**EXERCISE GOAL**
A line below contains "Calculated properties", and a later one contains "Answer: ¹⁷O C_Q 2.59 MHz". Repeat both, with every line between them, exactly.

Saved entries:
First-principles data

Ni₂Pd₃ [No. 129] was studied in r2SCAN, with a core hole, where its mean Ni 2p3/2 binding energy with a core hole equals 851.81 eV and its range of the Ni 2p3/2 binding energies over the sites equals 0.23 eV.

B20 CoSi in P213, (001) surface, 11.0 Å film | PBEsol | average nearest-neighbor distance ⟨dNN⟩: 2.291 angstrom | slab thickness between the outermost nuclei: 9.475 angstrom | smallest interatomic separation: 2.266 angstrom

Calculated properties

Task: estimate the LAK on r2SCAN geometries result for an O atom (bonded to 1 In, 1 Ga and 2 Zn; 3.69 Å from the defect) at an O vacancy holding one H (charge +1; as H on metal; the missing O was bonded to 2 In and 2 Ga; nearest metals Ga at 1.8 Å, In at 2.1 Å, Ga at 2.3 Å, In at 2.5 Å and In at 3.6 Å) in melt-quenched amorphous InGaZnO4 (quench rate 270 K/ps) (remark: such values missed their lab check; a learned potential made the glass).
Answer: ¹⁷O C_Q 2.59 MHz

{"compound": "reaction CH3C(C)C(CH)(CH3)O* + O* → CH3C(C)C(C)(CH3)O* + OH* on the Ru(0001) surface", "method": "harmonic transition-state theory on r²SCAN+rVV10//rev-vdW-DF2", "remark": "the same calculation in rev-vdW-DF2 missed its lab check on barriers", "200 °C forward rate constant per site at unit coverages, log10(k/s⁻¹)": -2.1, "300 °C forward rate constant per site at unit coverages, log10(k/s⁻¹)": 0.7, "400 °C forward rate constant per site at unit coverages, log10(k/s⁻¹)": 2.6, "log10 of the site-normalized backward rate constant in s⁻¹ at unit coverages, 300 °C": 3.2}
{"compound": "WO2(CH3)Cl* dissociation into WO2Cl* and CH3* on W(110)", "method": "harmonic transition-state theory on rev-vdW-DF2", "remark": "this method missed its lab check on barriers; an earlier saddle may be higher; the saddle is mainly another motion than the bond's breaking", "log10 of the rate constant of the forward reaction in s⁻¹ at 200 °C": 7.9, "log10 of the rate constant of the forward reaction in s⁻¹ at 300 °C": 8.6, "log10 of the rate constant of the forward reaction in s⁻¹ at 400 °C": 9.1, "log10 of the site-normalized backward rate constant in s⁻¹ at unit coverages, 300 °C": 4.2}
{"compound": "reaction iPr-dad* → CH3CH(CH3)NCHCNCH(CH3)CH3* + H* on Si-terminated CoSi2(111)", "system": "iPr-dad: 1,4-diisopropyl-1,4-diazabutadiene", "method": "harmonic transition-state theory on r²SCAN+rVV10//rev-vdW-DF2", "remark": "the same calculation in rev-vdW-DF2 missed its lab check on barriers; the barrier may be too low, as DFT didn't follow the whole path", "log10 of the rate constant of the forward reaction in s⁻¹ at 200 °C": 8.8, "log10 of the rate constant of the forward reaction in s⁻¹ at 300 °C": 9.7, "log10 of the rate constant of the forward reaction in s⁻¹ at 400 °C": 10.4, "log10 of the site-normalized backward rate constant in s⁻¹ at unit coverages, 300 °C": 6.1, "log10 of the reactive sticking coefficient at 300 °C": 0.0}
{"compound": "reaction Al(Me-amd)Cl* → Al(Me-amd)* + Cl* on Al-terminated θ-CuAl2(001)", "system": "Me-amd: N,N'-dimethylacetamidinate", "method": "harmonic transition-state theory on r²SCAN+rVV10//rev-vdW-DF2", "remark": "the same calculation in rev-vdW-DF2 missed its lab check on barriers", "log10 of the rate constant of the forward reaction in s⁻¹ at 200 °C": 4.8, "log10 of the rate constant of the forward reaction in s⁻¹ at 300 °C": 6.2, "log10 of the rate constant of the forward reaction in s⁻¹ at 400 °C": 7.2, "log10 of the site-normalized backward rate constant in s⁻¹ at unit coverages, 300 °C": 10.0}
{"compound": "bond scission of adsorbed CH3OH that gives CH2OH* and H* on rhodium (111)", "method": "harmonic transition-state theory on optB88-vdW//rev-vdW-DF2", "remark": "the same calculation in rev-vdW-DF2 missed its lab check on barriers", "log10 of the rate constant of the forward reaction in s⁻¹ at 200 °C": 5.2, "log10 of the rate constant of the forward reaction in s⁻¹ at 300 °C": 6.4, "log10 of the rate constant of the forward reaction in s⁻¹ at 400 °C": 7.3, "log10 of the site-normalized backward rate constant in s⁻¹ at unit coverages, 300 °C": 6.1, "log10 of the reactive sticking coefficient at 300 °C": -3.9}
{"compound": "reaction Al(EtCp)* → Al* + (EtCp)* on Al-terminated RuAl(100)", "method": "harmonic transition-state theory on r²SCAN+rVV10//rev-vdW-DF2", "remark": "the same calculation in rev-vdW-DF2 missed its lab check on barriers; DFT didn't follow the whole path", "log10 of the rate constant of the forward reaction in s⁻¹ at 200 °C": 3.5, "log10 of the rate constant of the forward reaction in s⁻¹ at 300 °C": 4.9, "log10 of the rate constant of the forward reaction in s⁻¹ at 400 °C": 5.9, "log10 of the site-normalized backward rate constant in s⁻¹ at unit coverages, 300 °C": 4.6, "log10 of the reactive sticking coefficient at 300 °C": -2.1}
{"compound": "reaction Ru(tmm)(CO)3* → Ru(CO)3* + tmm* on Ru/Si-terminated CsCl-type RuSi(110)", "system": "tmm: trimethylenemethane", "method": "harmonic transition-state theory on RPBE//rev-vdW-DF2", "remark": "the saddle is mainly another motion than the bond's breaking; the reactant is unbound in this method, so this means little", "log10 of the rate constant of the forward reaction in s⁻¹ at 200 °C": -10.7, "log10 of the rate constant of the forward reaction in s⁻¹ at 300 °C": -6.7, "log10 of the rate constant of the forward reaction in s⁻¹ at 400 °C": -4.0}
{"compound": "the reaction cyclo[CCCHCHCH]* → CHCHCHCC* on Si-terminated PtSi(011) (axes b < a < c)", "method": "harmonic transition-state theory on r²SCAN+rVV10//rev-vdW-DF2", "remark": "the same calculation in rev-vdW-DF2 missed its lab check on barriers", "log10 of the rate constant of the forward reaction in s⁻¹ at 200 °C": -13.8, "log10 of the rate constant of the forward reaction in s⁻¹ at 300 °C": -9.1, "log10 of the rate constant of the forward reaction in s⁻¹ at 400 °C": -5.8}
{"compound": "the reaction Mo(NH)(OH)Cl* → Mo(NH)Cl* + OH* on Mo/N-terminated β-Mo2N(001)", "method": "harmonic transition-state theory on rev-vdW-DF2", "remark": "this method missed its lab check on barriers", "log10 of the rate constant of the forward reaction in s⁻¹ at 200 °C": 6.3, "log10 of the rate constant of the forward reaction in s⁻¹ at 300 °C": 7.5, "log10 of the rate constant of the forward reaction in s⁻¹ at 400 °C": 8.3, "log10 of the site-normalized backward rate constant in s⁻¹ at unit coverages, 300 °C": 9.3}
{"compound": "the reaction Mo(N(CH3)2)4* + O* → Mo(CH3NCH2)(N(CH3)2)3* + OH* on Mo(110)", "method": "harmonic transition-state theory on rev-vdW-DF2", "remark": "this method missed its lab check on barriers", "200 °C forward rate constant per site at unit coverages, log10(k/s⁻¹)": 1.9, "300 °C forward rate constant per site at unit coverages, log10(k/s⁻¹)": 3.9, "400 °C forward rate constant per site at unit coverages, log10(k/s⁻¹)": 5.4, "log10 of the site-normalized backward rate constant in s⁻¹ at unit coverages, 300 °C": 2.5}
{"compound": "surface reaction SiH3OC(CH3)(CHC(CH3)(O))_ads → acac_ads + SiH3_ads on Ni(111)", "system": "acac: acetylacetonate", "method": "harmonic transition-state theory on r²SCAN+rVV10//rev-vdW-DF2", "remark": "the same calculation in rev-vdW-DF2 missed its lab check on barriers; a lower, chelated state may have been missed; the path may rise further; it probably has a faster way to split; only an estimate, as no saddle converged", "log10 of the rate constant of the forward reaction in s⁻¹ at 200 °C": 11.0, "log10 of the rate constant of the forward reaction in s⁻¹ at 300 °C": 11.1, "log10 of the rate constant of the forward reaction in s⁻¹ at 400 °C": 11.2}
{"compound": "surface step Ta(CH3)3Cl2* + H* ⟶ Ta(CH3)3Cl* + HCl* on TaSi2(10-12) terminated by Si", "method": "harmonic transition-state theory on r²SCAN+rVV10//rev-vdW-DF2", "remark": "the same calculation in rev-vdW-DF2 missed its lab check on barriers", "200 °C forward rate constant per site at unit coverages, log10(k/s⁻¹)": -1.8, "300 °C forward rate constant per site at unit coverages, log10(k/s⁻¹)": 0.9, "400 °C forward rate constant per site at unit coverages, log10(k/s⁻¹)": 2.8, "log10 of the site-normalized backward rate constant in s⁻¹ at unit coverages, 300 °C": 9.4}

Simulation summary

formula & system & theory & remark & result \\
\hline
gaseous VCl3(OtBu) & - & PBE0-D3(BJ) & - & shortest V-Cl bond length (center to ligand) 2.144 Å; longest V–Cl distance from central atom to ligand 2.160 Å; distance from the central V to the ligand O atom 1.694 Å; IAO atomic charge at the V center 1.26 e; net Bader charge on the V center 1.97 e \\
gaseous VCl3(NHMe)⁺ & singlet, cation of: trichloro(methylamido)vanadium & ωB97X-D3(BJ) & the ion is at best metastable & smallest vanadium–chlorine internuclear separation (central atom to ligand) 2.054 Å; longest V–Cl distance from the central atom to a ligand 2.078 Å; d(V–N) 1.733 Å; smallest Cl–V–Cl bond angle 109 degrees; maximum Cl–V–Cl valence angle 113 degrees; smallest Cl–V–N valence angle 107 degrees \\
DFT results

lead(II) titanate (PbTiO<sub>3</sub>) (R32, No. 155) by revPBE -> mean atomic volume 14 A^3/atom [experimental value: PbTiO3 (P4mm): volume = 12.67 Å³/atom (158 K, diffraction)]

**EXPECTED ANSWER**
Calculated properties

Task: estimate the LAK on r2SCAN geometries result for an O atom (bonded to 1 In, 1 Ga and 2 Zn; 3.69 Å from the defect) at an O vacancy holding one H (charge +1; as H on metal; the missing O was bonded to 2 In and 2 Ga; nearest metals Ga at 1.8 Å, In at 2.1 Å, Ga at 2.3 Å, In at 2.5 Å and In at 3.6 Å) in melt-quenched amorphous InGaZnO4 (quench rate 270 K/ps) (remark: such values missed their lab check; a learned potential made the glass).
Answer: ¹⁷O C_Q 2.59 MHz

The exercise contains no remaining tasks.